§ **Aim of the exercise**
When a line in the entries contains the word "from", copy that line in full.

§ **Information provided**
First-principles data

SrPd9Pt3 intermetallic [C2/m, #12] / DFT (r2SCAN) / Pd 4d electron count per atom (filled states) 9.3 / occupied Pd 4d band centre relative to EF -2.37 eV / Pt 5d electron count per atom (filled states) 8.9 / occupied Pt 5d band centre relative to EF -3.24 eV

With LDA+U, we obtain for NaNpCO$_{5}$(100) surface [Pmn2$_{1}$, orthorhombic] (4.9 Å slab) a total magnetic moment per atom of 0.25 μB/atom.

Calculations on CoC$_{4}$N$_{2}$H$_{8}$O$_{4}$ [C2/m, monoclinic] with HISS yield a total magnetic moment per atom of 0.16 μB/atom.

With HSE12s, we obtain for RbCrVCl$_{6}$(11$\bar{2}$0) surface [P312, trigonal] (6.2 Å slab) a total magnetic moment per atom of 0.67 μB/atom.

With DFT-PBEsol, we obtain for Ag2Cr2SiS6 [C2/m] (remark: not the ground state) a total magnetic moment per atom of 0.55 μB/atom.

With HSEsol, we obtain for UHg$_{2}$ [P6/mmm, hexagonal] a total magnetic moment per atom of 1.10 μB/atom.

Calculations on Pt$_{6}$Ni$_{5}$Al(100) surface [C2/m, monoclinic] (12.9 Å slab) with HSE12 yield a total magnetic moment per atom of 0.65 μB/atom.

With DFT-r2SCAN, we obtain for La$_{2}$Ni$_{2}$FeRuAl$_{4}$ [P$\bar{4}$m2, tetragonal] a total magnetic moment per atom of 0.18 μB/atom.

With r2SCAN+rVV10, we obtain for Ti$_{2}$Co$_{3}$Al [Cmmm, orthorhombic] a total magnetic moment per atom of 0.33 μB/atom.

With LDA+U+SOC, we obtain for NdTe$_{3}$ (neodymium tritelluride) [Cmcm, orthorhombic] a total magnetic moment per atom of 0.73 μB/atom.

With DFT-r2SCAN, we obtain for the (11-20) surface of Ba2RhNi [R3m] (4.2 Å film) a total magnetic moment per atom of 0.22 μB/atom.

With DFT-PBEsol, we obtain for a (10$\bar{1}$0)-oriented slab of Zr$_{6}$AlAs$_{2}$ (slab thickness of about 13 Å, indexed in the ordered cell, Zr atoms nearest the surface replaced with Ti) a total magnetic moment per atom of 0.17 μB/atom.

With r2SCAN+D3(BJ)-ATM, we obtain for TaTi$_{2}$O$_{6}$(001) surface [P4$_{2}$/mnm, tetragonal] (8.9 Å slab) a total magnetic moment per atom of 0.11 μB/atom.

Calculations on the (100) surface of Co4Pt5Ni4 [I4/m] (9.4 Å film) with DFT-r2SCAN yield a total magnetic moment per atom of 1.05 μB/atom.

With BEEF-vdW, we obtain for the (11-20) surface of PtCoGe [P3m1] (6.1 Å film) a total magnetic moment per atom of 0.48 μB/atom.

With DFT-PBEsol, we obtain for RhNi$_{2}$Pt$_{2}$ [C2/m, monoclinic] a total magnetic moment per atom of 0.40 μB/atom.

Calculations on the (001) surface of Ni4Al [Imma] (11.9 Å film) with DFT-HSE06 (remark: doubtful: the cells may be in different spin or electronic states, so their differences needn't come from the stated change) yield a total magnetic moment per atom of 0.48 μB/atom.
DFT results

With PET-MAD-S 1.6 (machine-learned potential), we obtain for ScAl₅N₆ (P4̄m2, No. 115) (-1.6% (110) biaxial strain) a volume of 10.9 A^3/atom.

With DFT-LDA, we obtain for CuPt-ordered GaAlAs₂ (R3m, No. 160) (under 1.5 GPa) a volume of 21.8 A^3/atom.

Calculations on Ga₅In₃N₈ (P3m1, No. 156) with r2SCAN meta-GGA yield a volume of 12.9 A^3/atom.

Calculations on Mo₄Si₂CN (P3̄m1, No. 164) with r²SCAN-L yield a volume of 12.7 A^3/atom.

Calculations on AgCu5Sn2 (Amm2) with DFT (PBEsol) yield a volume of 14.6 A^3/atom.

Calculations on BaSn₂O₃ (Imma, No. 74) with HSE06 hybrid DFT yield a volume of 21.6 A^3/atom.

With r2SCAN meta-GGA, we obtain for Ca₂Rh₃Ni (R3̄m, No. 166) a volume of 16.9 A^3/atom.

Calculations on Hf2RuN3 (Immm) with r²SCAN+rVV10 yield a volume of 11.0 A^3/atom.

With r2SCAN meta-GGA, we obtain for Zr₂N₂S (I4/mmm, No. 139) a volume of 20.6 A^3/atom. In experiments on Zr2N2S (P-3m1), the volume is 14.43 Å³/atom (diffraction).

Calculations on HfIr2B2 (I4/mmm) with r2SCAN meta-GGA yield a volume of 12.3 A^3/atom.

With PET-OMat-S (machine-learned potential), we obtain for Rb₂AuCl (Fm3̄m, No. 225) a volume of 35.3 A^3/atom.

Calculations on Zn₃ScS₄ (Cmmm, No. 65) with vdW-DF-C09 yield a volume of 16.6 A^3/atom.

With HSE06 hybrid DFT, we obtain for CuSc2O (R3m) (+3% biaxial strain in the (0001) plane) a volume of 15.3 A^3/atom.

Calculations on PtSeS (P2/m, No. 10) with r²SCAN+D3(BJ) yield a volume of 20.6 A^3/atom.

With r²SCAN+D3(BJ)-ATM, we obtain for TaPt₂Se₅Te (Cm, No. 8) a volume of 22.8 A^3/atom.

With DFT-LDA, we obtain for MgYZn₂Pb (I4̄m2, No. 119) a volume of 20.4 A^3/atom.

With PET-OMat-S (machine-learned potential), we obtain for Mg₃Zn₂O₅ (Immm, No. 71) (under 6 GPa) a volume of 9.5 A^3/atom.

With PET-OMat-S (machine-learned potential), we obtain for CoNi2Mn (R-3m) a volume of 10.8 A^3/atom.

With HSE06 hybrid DFT, we obtain for Cd4Zn3S5Te2 (R3m) (at 1.5 GPa) a volume of 24.9 A^3/atom.

Calculations on Rb3Cr3SeS5 (Cm) with r2SCAN meta-GGA yield a volume of 22.2 A^3/atom.

With MS-PBEl, we obtain for CaPdAl₆ (P4/mmm, No. 123) a volume of 19.6 A^3/atom.

With PET-OMAD-S (machine-learned potential), we obtain for Zr₂As (I4/mmm, No. 139) ([001] axis strained uniaxially by +2%) a volume of 19.4 A^3/atom.

With MACE-MPA-0 (machine-learned potential), we obtain for In3Al2P3As2 (Imm2) a volume of 25.1 A^3/atom.

Calculations on NbPt3 (Pm-3m) with PBEsol+SOC yield a volume of 15.4 A^3/atom. In the lab, NbPt3 (P21/m) shows a volume of 15.35 Å³/atom (diffraction).

Calculations on Na₂CuBi (Cmcm, No. 63) with r2SCAN meta-GGA yield a volume of 25.6 A^3/atom.

With r2SCAN meta-GGA, we obtain for SnPbGe₂ (Pmc2₁, No. 26) (+1.6% (001) biaxial strain) a volume of 31.1 A^3/atom.

Calculations on In₃AlAs₃Sb (Pmm2, No. 25) (under 0.5 GPa) with HSE06 hybrid DFT yield a volume of 28.2 A^3/atom.

Calculations on Au2Al3 (P-3m1) with HSE06 hybrid DFT yield a volume of 17.6 A^3/atom.

Calculations on KGaSbH (R3m, No. 160) with r2SCAN meta-GGA yield a volume of 25.6 A^3/atom.

Calculations on MgCd₄O₅ (I4/m, No. 87) with DFT (PBEsol) yield a volume of 12.3 A^3/atom.

Calculations on Al₂Nb₄MoW₅ (Cm, No. 8) with HSEsol yield a volume of 15.9 A^3/atom.

Calculations on ZrNi₂Sn (P6₃/mmc, No. 194) with DFT (PBEsol) yield a volume of 15.6 A^3/atom. As measured, ZrNi2Sn (Fm-3m) has a volume of 15.45 Å³/atom (diffraction).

First-principles data

Crystal  Space group  Case  Theory  Remark  Result  experiment
Hf2ZrS2Se4  -  2D sheet  GGA-PBEsol  doubtful  electron band mass 0.36 m_0  -
cubic BaZrO3  -  +4.5% biaxial strain parallel to (001)  HSE06@PBE  -  calculated minimum direct band gap 4.905 eV  unstrained BaZrO3 (cubic perovskite, Pm-3m): smallest direct gap = 4.89 eV (UV-visible transmittance)
Ti2Se3S  Cm  -  DFT-LDA  -  calculated VBM–CBM gap 0.00 eV  -
CrNbCN  R3m  -  DFT-LDA  -  average DOS within approximately ±0.2 eV of the Fermi level 0.604 states/eV per atom; ⟨v_F⟩ 2.509 10⁵ m/s; spin polarization near the Fermi level 37.33 %; maximum spin magnetic moment on a single atom 1.551 Bohr magnetons  -
KTi2CP  P4mm  -0.75% biaxial strain parallel to (110)  GGA-PBEsol  -  V/N 21.2 Å³ per atom  -
NbPt3S6Se2  P2/m  at 4 GPa  PBE+D3(BJ)  -  first-shell Pt bond distance (max.) 2.535 Å; relative volume change -6.771 %  -
ScNbFe4  P-6m2  pressurized to 5 GPa  GGA-PBE  -  total magnetic moment per atom 0.90 Bohr magnetons per atom  Sc0.5Nb0.5Fe2 (alloy, P63/mmc) at ambient pressure: saturation moment per atom = 0.1433 μB (4 K, magnetometry)
SiO2  Ima2  +2.25% biaxial strain in the (100) plane  GGA-PBEsol  -  V/N 18.5 Å³ per atom  unstrained SiO2 (P3221): volume = 12.56 Å³/atom (diffraction)
In2CuBi  Fm-3m  pressurized to 8 GPa  GGA-PBEsol  -  V/N 21.3 Å³ per atom  -
As2SeS2  -  2D sheet, in-plane strain: +2%, biaxial  HSE  -  E_vac − E_CBM 3.47 eV  -
ZrSnSe4  P-3m1  -  PET-OMat-S (machine-learned potential)  doubtful: it includes the strain energy of another functional's geometry  E_f -0.84 eV per atom  -
Ge4SSe3  Pm  -0.5% uniaxial strain along [010]  GGA-PBE  -  electron band mass 0.25 m_0  -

First-principles data

Formula  Symmetry  Case  Functional  Result
calcium lead sulfide (CaPbS2)  R-3m  -  SevenNet-0 (machine-learned potential)  bulk modulus B 54 GPa
high quartz (SiO2)  -  (10-10) in-plane biaxial strain of +0.75%  non-SCC DFTB (tight binding)  energy difference ΔE with respect to the unstrained lattice 0.987 meV per atom; average of the two in-plane principal stresses (tension taken as positive) 1.628 GPa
{"compound": "In2Si2Te3S3", "space_group": "Cm", "method": "LDA", "remark": "doubtful: it includes the strain energy of another functional's geometry", "energy of mixing from InSiTe3 and InSiS3 in the P-31m structure [meV/atom]": 16.58}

§ **Completed task**
Calculations on the (001) surface of Ni4Al [Imma] (11.9 Å film) with DFT-HSE06 (remark: doubtful: the cells may be in different spin or electronic states, so their differences needn't come from the stated change) yield a total magnetic moment per atom of 0.48 μB/atom.
{"compound": "In2Si2Te3S3", "space_group": "Cm", "method": "LDA", "remark": "doubtful: it includes the strain energy of another functional's geometry", "energy of mixing from InSiTe3 and InSiS3 in the P-31m structure [meV/atom]": 16.58}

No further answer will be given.